Thinking
Building conviction in portfolio management
Right now, AI feels like magic. But history has taught us magic never lasts.
Every tech revolution follows the same pattern - electricity, the internet, mobile phones - starting as a miracle and capturing imaginations with sheer possibility. Over time it spreads, becoming more accessible and essential. Eventually, it recedes into the background, invisible and often taken for granted.
The question isn't whether AI will reach that point, it's who survives when it does.
What does a crowded AI market mean for companies?
We've seen this before. During the dot-com boom, the internet promised infinite possibility. Between 1998 and 2000, over 40,000 startups launched, each convinced it had found the future. Capital flowed freely, and everyone wanted a piece of what came next.

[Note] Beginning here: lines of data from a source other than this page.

O 5.897 0.391 0.652
O 5.461 9.231 0.8
O 0.459 0.816 1.012
In 4.276 1.819 1.032
O 7.658 7.053 1.534
O 8.184 10.683 1.521
O 8.73 4.3 1.608
In 2.23 12.363 1.579
O 11.722 3.402 1.653
O 5.033 3.659 1.694
O 0.506 6.803 1.821
Zn 11.125 7.49 1.847
O 8.719 1.209 2.002
Zn 6.175 5.867 2.001
In 4.027 8.335 2.029
In 7.154 8.992 2.103
O 3.831 11.086 2.134
Zn 7.206 12.357 2.067
Zn 11.6 1.35 2.338
Zn 10.052 10.977 2.254
O 4.327 6.275 2.438
Zn 0.612 9.584 2.359
In 0.675 4.873 2.472
O 11.091 9.335 2.599
Zn 8.767 5.921 2.792
Zn 8.435 2.891 2.923
O 2.277 8.667 3.082
O 1.242 11.294 3.184
O 10.381 6.608 3.441
Zn 5.013 3.011 3.472
O 2.355 4.209 3.535
O 10.754 12.333 3.487
O 5.621 8.641 3.601
Zn 4.508 12.265 3.582
O 8.275 8.845 3.834
O 6.456 11.993 3.845
O 7.116 5.747 3.875
O 0.32 1.731 3.971
O 6.851 2.508 4.03
Zn 2.101 2.318 4.143
Zn 3.816 5.527 4.125
Zn 2.704 10.325 4.094
O 3.866 1.569 4.178
Zn 0.104 12.236 4.435
Zn 9.396 0.711 4.472
O 12.333 4.702 4.524
In 10.169 8.553 4.468
O 9.581 2.703 4.641
Zn 1.63 7.804 4.725
Zn 5.98 10.24 4.747
Zn 11.529 2.97 4.835
Zn 6.769 4.244 5
In 7.146 7.552 5.043
O 4.808 4.191 5.095
O 12.163 8.033 5.149
O 4.205 11.017 5.112
Zn 11.272 6.18 5.198
Zn 6.634 0.954 5.26
Zn 1.663 4.653 5.424
O 2.653 6.379 5.567
O 9.184 6.999 5.903
O 2.013 9.421 5.866
Zn 4.077 2.621 6.013
O 10.319 9.954 6.01
O 8.386 0.374 6.066
O 2.189 2.983 6.241
O 7.083 9.549 6.23
O 0.247 11.815 6.271
In 12.396 9.752 6.389
O 5.711 6.897 6.558
Zn 3.455 10.386 6.749
O 5.426 1.481 6.806
O 11.234 2.463 6.781
In 9.173 2.814 6.787
O 7.357 3.848 6.79
In 8.714 10.831 6.929
Zn 3.745 7.371 6.963
O 11.772 5.87 7.101

Al -2.858 2.486 9.799
Sc 5.825 9.545 9.838
Al -2.839 9.559 9.789
Sc -5.71 9.544 9.877
Al 1.455 4.854 10.377
Al 4.359 4.83 10.533
Al -1.359 4.871 10.484
Al -1.357 11.955 10.503
Al 1.458 11.956 10.468
Al -7.192 4.839 10.578
Al -4.299 4.846 10.625
Al 7.267 4.844 10.614
Al 0.056 0.14 11.41
Sc -8.623 7.209 11.435
Al 0.068 7.214 11.361
Sc 2.933 7.195 11.404
Al 5.813 7.188 11.438
Al -5.738 7.197 11.468
Sc -2.825 7.195 11.485
Sc 8.722 7.202 11.485
Al 1.49 2.496 12.224
Al 1.486 9.565 12.227
Al -1.38 2.49 12.263
Al -4.278 9.549 12.322
Al 4.374 9.542 12.292
Al -7.196 9.551 12.293
Al -1.37 9.562 12.259
Al 7.27 9.553 12.313
Sc 0.058 4.853 13.033
Sc -5.739 4.84 13.095
Al -2.825 4.825 13.09
Al 2.922 4.831 13.053
Sc 5.816 4.838 13.084
Al -2.828 11.906 13.093
Sc 0.052 11.929 13.059
Al 2.92 11.909 13.066
Al -10.073 7.22 13.931
Al -7.192 7.216 13.942
Al -1.379 7.212 13.943
Al 1.489 7.211 13.915
Al 4.363 7.21 13.928
Al 7.275 7.212 13.948
Al -4.274 7.211 13.957
Al 10.171 7.216 13.951
Al 0.047 2.483 14.794
Sc 2.936 2.486 14.832
Al -5.734 9.573 14.825
Sc -2.84 9.558 14.846
Al 0.049 9.555 14.797
Sc 2.935 9.558 14.828
Al 5.821 9.57 14.818
Sc -2.844 2.479 14.851
Al -7.187 4.867 15.549
Al 1.477 4.853 15.543
Al 4.371 4.87 15.545
Al -1.381 4.85 15.552
Al -4.281 4.866 15.556
Al 7.276 4.865 15.556
Al -1.384 11.928 15.558
Al 1.476 11.928 15.55
Sc -5.734 7.218 16.418
Sc 5.822 7.218 16.412
Sc 0.046 0.117 16.476
Al -8.611 7.219 16.457
Al -2.854 7.214 16.463
Sc 0.048 7.194 16.473
Al 2.947 7.216 16.451
Al 8.701 7.214 16.465
Al 1.543 2.397 17.45
Al 1.544 9.474 17.447
Al -1.449 2.395 17.456
Al -1.449 9.472 17.455
Al -7.155 9.507 17.56
Al -4.309 9.504 17.571
Al 4.403 9.506 17.557
Al 7.249 9.503 17.569
Al -2.857 4.576 22.625
Al 2.944 4.573 22.624
Al -2.857 11.655 22.625
Al 2.944 11.652 22.623
Sc -5.739 4.564 22.656
Sc 0.046 4.616 22.652
Sc 5.819 4.563 22.656
Sc 0.046 11.694 22.652
Al -1.382 2.222 23.288
Al 1.465 2.219 23.291
Al -1.382 9.3 23.289
Al 1.465 9.298 23.291
Al -7.175 9.281 23.356
Al -4.29 9.28 23.35
Al 4.383 9.281 23.356
Al 7.268 9.28 23.35
Sc -8.63 6.974 24.237
Al -5.73 6.965 24.233
Al 0.036 6.984 24.223
Sc 2.929 6.974 24.237
Al 5.828 6.966 24.233
Al 0.036 14.062 24.223
Sc -2.843 6.971 24.262
Sc 8.715 6.971 24.262
Al -7.177 4.61 25.11
Al -4.293 4.61 25.101
Al -1.399 4.611 25.089
Al 1.488 4.612 25.101
Al 4.381 4.61 25.11
Al 7.265 4.611 25.101
Al -1.4 11.69 25.089
Al 1.488 11.69 25.1
Al -2.841 2.235 25.895
Sc 0.035 2.249 25.861
Al 2.933 2.243 25.914
Sc -5.723 9.32 25.879
Al -2.841 9.313 25.895
Sc 0.035 9.328 25.861
Al 2.933 9.321 25.914
Sc 5.836 9.32 25.879
Al -10.111 6.968 26.728
Al -7.14 6.963 26.731
Al 1.448 6.968 26.729
Al 4.418 6.963 26.732
Al -4.289 6.959 26.797
Al -1.398 6.962 26.792
Al 7.269 6.959 26.797
Al 10.16 6.962 26.791
Sc -2.843 4.563 27.541
Sc -2.844 11.641 27.541
Al -5.717 4.586 27.649
Al 0.029 4.587 27.64
Sc 2.933 4.627 27.608
Al 0.028 11.666 27.639
Sc 2.933 11.706 27.608
Al 5.842 4.586 27.65
Al 1.449 2.273 28.44
Al -7.139 9.352 28.442
Al 1.448 9.351 28.44
Al 4.42 9.352 28.442
Al -1.379 2.227 28.45
Al -4.306 9.303 28.455
Al -1.379 9.305 28.45
Al 7.253 9.302 28.456
Al -8.625 7.113 28.991
Al 2.934 7.113 28.992
Al -2.844 6.848 29.33
Al 8.715 6.848 29.33
Sc -5.774 6.954 29.366
Sc 0.089 6.952 29.364
Sc 5.785 6.954 29.367
Sc 0.089 14.031 29.363
Al -7.057 4.49 30.184
Al -4.261 4.541 30.178
Al -1.426 4.542 30.18
Al 1.366 4.492 30.179
Al 4.5 4.491 30.186
Al 7.298 4.541 30.177
Al -1.426 11.621 30.18
Al 1.365 11.57 30.177
Sc -2.84 2.107 30.911
Sc 2.938 2.115 30.923
Al 0.013 2.339 30.922
Sc -2.841 9.185 30.911
Sc 2.938 9.195 30.923
Al -5.701 9.417 30.928
Al 0.012 9.418 30.923
Al 5.858 9.417 30.929
Al -8.632 6.218 31.402
Al 2.926 6.22 31.405

A slab (179 Al, 1 Cl and 60 Sc atoms), relaxed in r2SCAN with the first 40 atoms held:
240
Lattice="11.5587 7.0782 0 -11.5587 7.0782 0 0 0 37.88" pbc="T T F"
Sc -2.837 4.815 17.928
Sc 2.929 4.818 17.918
Sc -2.837 11.892 17.928
Sc 2.929 11.896 17.918
Al -5.735 4.847 17.97
Al 0.047 4.75 18.023
Al 5.824 4.847 17.97
Al 0.047 11.828 18.023
Al -9.948 7.14 18.99
Al -1.516 7.138 18.99
Al 1.611 7.14 18.99
Al 10.043 7.139 18.99
Al -7.164 7.185 18.992
Al -4.304 7.18 18.992
Al 4.395 7.185 18.992
Al 7.255 7.18 18.992
Sc 0.047 2.251 20.009
Sc 0.047 9.329 20.009
Al -7.126 4.617 20.231
Al -4.346 4.615 20.234
Al 4.433 4.617 20.231
Al 7.213 4.615 20.234
Al -1.445 4.704 20.295
Al 1.534 4.707 20.292
Al -1.445 11.782 20.295
Al 1.534 11.785 20.292
Sc -2.911 2.212 20.728
Sc 2.998 2.212 20.741
Al -5.736 9.197 20.747
Al 5.823 9.198 20.747
Sc -2.911 9.29 20.728
Sc 2.998 9.29 20.741
Al -7.139 6.947 21.748
Al 4.42 6.946 21.748
Al -10.132 7.026 21.709
Al -1.352 7.026 21.714
Al 1.427 7.026 21.709
Al 10.207 7.026 21.714
Al -4.331 6.947 21.751
Al 7.228 6.947 21.751
Al -6.957 6.634 6.343
Al -4.463 6.577 6.327
Al -9.488 6.846 6.314
Al -1.918 6.817 6.335
Al 8.698 7.163 6.536
Al 0.496 7.565 6.546
Al -0.19 0.775 6.684
Al 5.904 7.305 6.752
Al -1.807 2.622 7.121
Al 1.623 9.733 7.141
Al 1.916 2.387 7.203
Cl 5.814 3.719 7.171
Al -1.518 9.457 7.154
Al 4.385 9.524 7.267
Al 7.185 9.569 7.331
Sc -0.17 12.114 7.421
Sc 0.147 4.828 7.545
Sc -3.379 11.758 7.933
Sc 3.451 4.716 7.989
Al -5.756 4.799 7.981
Sc 3 11.919 8.109
Sc -2.952 4.877 8.161
Al 1.643 7.097 8.84
Al 10 7.141 8.927
Al -10.087 7.165 8.909
Al -1.304 7.163 8.887
Al -7.199 7.254 8.945
Al -4.29 7.268 8.929
Al 4.451 7.243 8.985
Al 7.262 7.258 9.048
Sc -5.731 9.673 9.576
Sc 0.007 2.432 9.682
Al 2.946 2.463 9.74
Al -2.831 9.531 9.692
Sc 0.089 9.542 9.706
Al 2.945 9.521 9.729
Al -2.869 2.468 9.786
Sc 5.82 9.599 9.87
Al 1.505 4.824 10.436
Al -1.423 11.924 10.44
Al -1.317 4.849 10.502
Al 1.419 11.941 10.508
Al 4.402 4.842 10.637
Al -7.174 4.882 10.6
Al -4.309 4.883 10.62
Al 7.267 4.851 10.633
Al 0.025 0.12 11.413
Sc -8.645 7.192 11.438
Al -5.733 7.236 11.396
Sc -2.812 7.19 11.415
Al 0.086 7.179 11.377
Sc 2.95 7.197 11.447
Al 5.827 7.219 11.496
Sc 8.71 7.214 11.502
Al 1.495 2.486 12.226
Al -4.291 9.551 12.243
Al -1.403 9.56 12.216
Al 1.481 9.555 12.241
Al -1.383 2.485 12.258
Al -7.162 9.55 12.258
Al 4.375 9.562 12.316
Al 7.269 9.569 12.331
Al -2.825 4.84 13.081
Sc 0.061 4.838 13.059
Al 2.933 4.815 13.054
Sc 5.831 4.843 13.121
Sc -5.737 4.861 13.098
Al -2.836 11.891 13.06
Sc 0.032 11.915 13.054
Al 2.914 11.915 13.078
Al -10.076 7.213 13.936
Al -7.189 7.225 13.922
Al -4.273 7.224 13.92
Al -1.39 7.21 13.925
Al 1.489 7.204 13.933
Al 4.368 7.218 13.954
Al 7.281 7.223 13.969
Al 10.167 7.208 13.955
Al 0.048 2.476 14.806
Sc 2.939 2.484 14.829
Al -5.73 9.564 14.797
Sc -2.841 9.559 14.822
Al 0.044 9.551 14.798
Sc 2.93 9.562 14.837
Al 5.824 9.578 14.832
Sc -2.84 2.484 14.853
Al -7.185 4.873 15.549
Al 1.475 4.842 15.555
Al -4.28 4.874 15.553
Al -1.386 4.852 15.552
Al 4.376 4.863 15.555
Al 7.277 4.857 15.561
Al -1.382 11.919 15.559
Al 1.474 11.927 15.551
Sc -5.734 7.221 16.402
Sc 5.824 7.216 16.421
Sc 0.046 0.115 16.48
Al -8.611 7.221 16.456
Al -2.856 7.217 16.453
Sc 0.046 7.191 16.471
Al 2.948 7.218 16.458
Al 8.702 7.217 16.471
Al 1.541 9.475 17.449
Al -1.45 2.395 17.46
Al 1.545 2.396 17.452
Al -1.45 9.472 17.451
Al -7.155 9.506 17.559
Al -4.309 9.503 17.562
Al 4.402 9.507 17.562
Al 7.248 9.505 17.579
Al -2.857 4.577 22.625
Al 2.944 4.575 22.624
Al -2.857 11.656 22.625
Al 2.944 11.653 22.624
Sc -5.739 4.563 22.656
Sc 0.046 4.616 22.651
Sc 5.819 4.564 22.656
Sc 0.046 11.694 22.651
Al -1.382 2.223 23.289
Al 1.465 2.22 23.291
Al -4.291 9.28 23.349
Al -1.381 9.301 23.288
Al 1.465 9.298 23.29
Al -7.175 9.281 23.355
Al 4.383 9.281 23.355
Al 7.269 9.28 23.35
Sc -8.63 6.974 24.236
Al -5.73 6.966 24.233
Al 0.036 6.985 24.223
Sc 2.929 6.975 24.237
Al 5.829 6.966 24.233
Al 0.036 14.063 24.223
Sc -2.843 6.972 24.262
Sc 8.715 6.972 24.262
Al -7.177 4.611 25.11
Al -4.293 4.611 25.101
Al -1.399 4.612 25.089
Al 1.488 4.613 25.1
Al 4.381 4.611 25.11
Al 7.265 4.611 25.101
Al -1.399 11.69 25.089
Al 1.488 11.691 25.1
Al -2.841 2.235 25.895
Al 2.933 2.244 25.914
Sc 0.035 2.25 25.861
Sc -5.722 9.321 25.879
Al -2.841 9.314 25.895
Sc 0.035 9.328 25.861
Al 2.933 9.322 25.914
Sc 5.836 9.32 25.879
Al -10.111 6.969 26.728
Al -7.139 6.964 26.731
Al 1.448 6.969 26.729
Al 4.419 6.964 26.732
Al -4.289 6.96 26.797
Al -1.398 6.963 26.791
Al 7.269 6.96 26.797
Al 10.16 6.963 26.791
Sc -2.843 4.564 27.54
Sc -2.843 11.642 27.541
Al -5.717 4.586 27.649
Al 0.029 4.588 27.639
Sc 2.933 4.628 27.608
Al 5.842 4.587 27.65
Al 0.029 11.666 27.639
Sc 2.933 11.706 27.608
Al -1.379 2.227 28.45
Al 1.448 2.275 28.44
Al -7.138 9.353 28.442
Al 1.449 9.352 28.44
Al 4.42 9.353 28.442
Al -4.305 9.303 28.455
Al -1.379 9.306 28.45
Al 7.253 9.303 28.455
Al -8.625 7.115 28.99
Al 2.934 7.114 28.992
Al -2.844 6.849 29.329
Al 8.715 6.848 29.33
Sc -5.774 6.954 29.366
Sc 0.089 6.953 29.363
Sc 5.785 6.954 29.366
Sc 0.089 14.031 29.363
Al -7.056 4.491 30.185
Al -4.26 4.542 30.177
Al -1.426 4.543 30.18
Al 1.366 4.493 30.178
Al 4.501 4.491 30.185
Al 7.298 4.542 30.177
Al -1.426 11.621 30.18
Al 1.365 11.57 30.177
Sc -2.84 2.108 30.911
Sc 2.938 2.116 30.923
Al 0.013 2.34 30.922
Sc -2.84 9.186 30.911
Sc 2.938 9.195 30.923
Al -5.701 9.417 30.928
Al 0.013 9.418 30.923
Al 5.858 9.417 30.928
Al -8.632 6.218 31.402
Al 2.927 6.22 31.404

A slab (180 Al and 60 Sc atoms), relaxed in r2SCAN with the first 40 atoms held:
240
Lattice="11.5587 7.0782 0 -11.5587 7.0782 0 0 0 37.88" pbc="T T F"
Sc -2.837 4.815 17.928
Sc 2.929 4.818 17.918
Sc -2.837 11.892 17.928
Sc 2.929 11.896 17.918
Al -5.735 4.847 17.97
Al 0.047 4.75 18.023
Al 5.824 4.847 17.97
Al 0.047 11.828 18.023
Al -9.948 7.14 18.99
Al -1.516 7.138 18.99
Al 1.611 7.14 18.99
Al 10.043 7.139 18.99
Al -7.164 7.185 18.992
Al -4.304 7.18 18.992
Al 4.395 7.185 18.992
Al 7.255 7.18 18.992
Sc 0.047 2.251 20.009
Sc 0.047 9.329 20.009
Al -7.126 4.617 20.231
Al -4.346 4.615 20.234
Al 4.433 4.617 20.231
Al 7.213 4.615 20.234
Al -1.445 4.704 20.295
Al 1.534 4.707 20.292
Al -1.445 11.782 20.295
Al 1.534 11.785 20.292
Sc -2.911 2.212 20.728
Sc 2.998 2.212 20.741
Al -5.736 9.197 20.747
Al 5.823 9.198 20.747
Sc -2.911 9.29 20.728
Sc 2.998 9.29 20.741
Al -7.139 6.947 21.748
Al 4.42 6.946 21.748
Al -10.132 7.026 21.709
Al -1.352 7.026 21.714
Al 1.427 7.026 21.709
Al 10.207 7.026 21.714
Al -4.331 6.947 21.751
Al 7.228 6.947 21.751
Al -6.913 6.601 6.318
Al -4.424 6.566 6.31
Al -1.875 6.821 6.346
Al -9.435 6.862 6.315
Al 8.742 7.192 6.494
Al 0.622 7.431 6.5
Al -0.178 0.718 6.621
Al 5.914 7.223 6.669
Al -1.348 9.417 7.111
Al 1.856 2.401 7.171
Al -1.762 2.577 7.16
Al 1.635 9.657 7.175
Al 4.374 9.43 7.263
Al 7.215 9.492 7.321
Sc -0.044 12.095 7.442
Sc 0.064 4.82 7.588
Al -5.737 4.742 7.923
Sc 3.043 4.857 8.024
Sc -3 11.797 7.981
Sc 3.029 11.894 8.095
Sc -2.945 4.857 8.155
Al 5.803 5.001 8.163
Al -10.066 7.176 8.898
Al -7.185 7.245 8.922
Al -1.321 7.177 8.904
Al 1.565 7.174 8.929
Al 10.056 7.153 8.911
Al -4.288 7.257 8.915
Al 4.4 7.233 8.989
Al 7.294 7.216 9.008
Sc 0.013 2.44 9.704
Al 2.943 2.465 9.697
Al -2.82 9.499 9.676
Sc -5.723 9.614 9.685
Sc 0.094 9.562 9.741
Al -2.862 2.458 9.793
Al 2.951 9.539 9.767
Sc 5.83 9.581 9.856
Al -1.345 4.846 10.526
Al 1.467 4.834 10.476
Al -1.384 11.927 10.453
Al 1.454 11.946 10.513
Al 4.364 4.845 10.581
Al 7.293 4.837 10.584
Al -7.167 4.872 10.592
Al -4.303 4.867 10.612
Al 0.039 0.122 11.413
Sc -8.628 7.201 11.43
Al -5.731 7.226 11.403
Sc -2.826 7.187 11.425
Al 0.066 7.195 11.412
Sc 2.935 7.199 11.47
Al 5.824 7.195 11.456
Sc 8.719 7.201 11.483
Al 1.497 2.485 12.231
Al -4.283 9.55 12.246
Al -1.401 9.555 12.231
Al -1.38 2.479 12.267
Al -7.17 9.552 12.252
Al 1.482 9.562 12.265
Al 4.384 9.555 12.314
Al 7.27 9.555 12.321
Al -2.826 4.833 13.082
Sc 0.061 4.84 13.067
Al 2.931 4.823 13.076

But then the bubble burst: Nasdaq plummeted 80%, and 95% of those companies vanished. Not because the internet failed - the technology was real and transformative - but because the ideas did. Venture capital can fund innovation, but it can't create meaning.
Today, we’re living through a similar moment with AI. In just 5 years, 70,000 startups have emerged and they are all built on the same stack, offering variations on the same promise and all racing to prove they are faster, smarter, more efficient.
When this happens, the underlying infrastructure becomes shared, lowering barriers to entry and opening the floodgates for new products. But instead of fostering diversity, what emerges often feels familiar, leaving users with no reason to choose one over another. The sameness is spreading as quickly as the magic itself.
We call it convergence, though it feels more like déjà vu. Here's the pattern we have have traced for decades:
Magic → Mass Adoption → Utility → Sameness.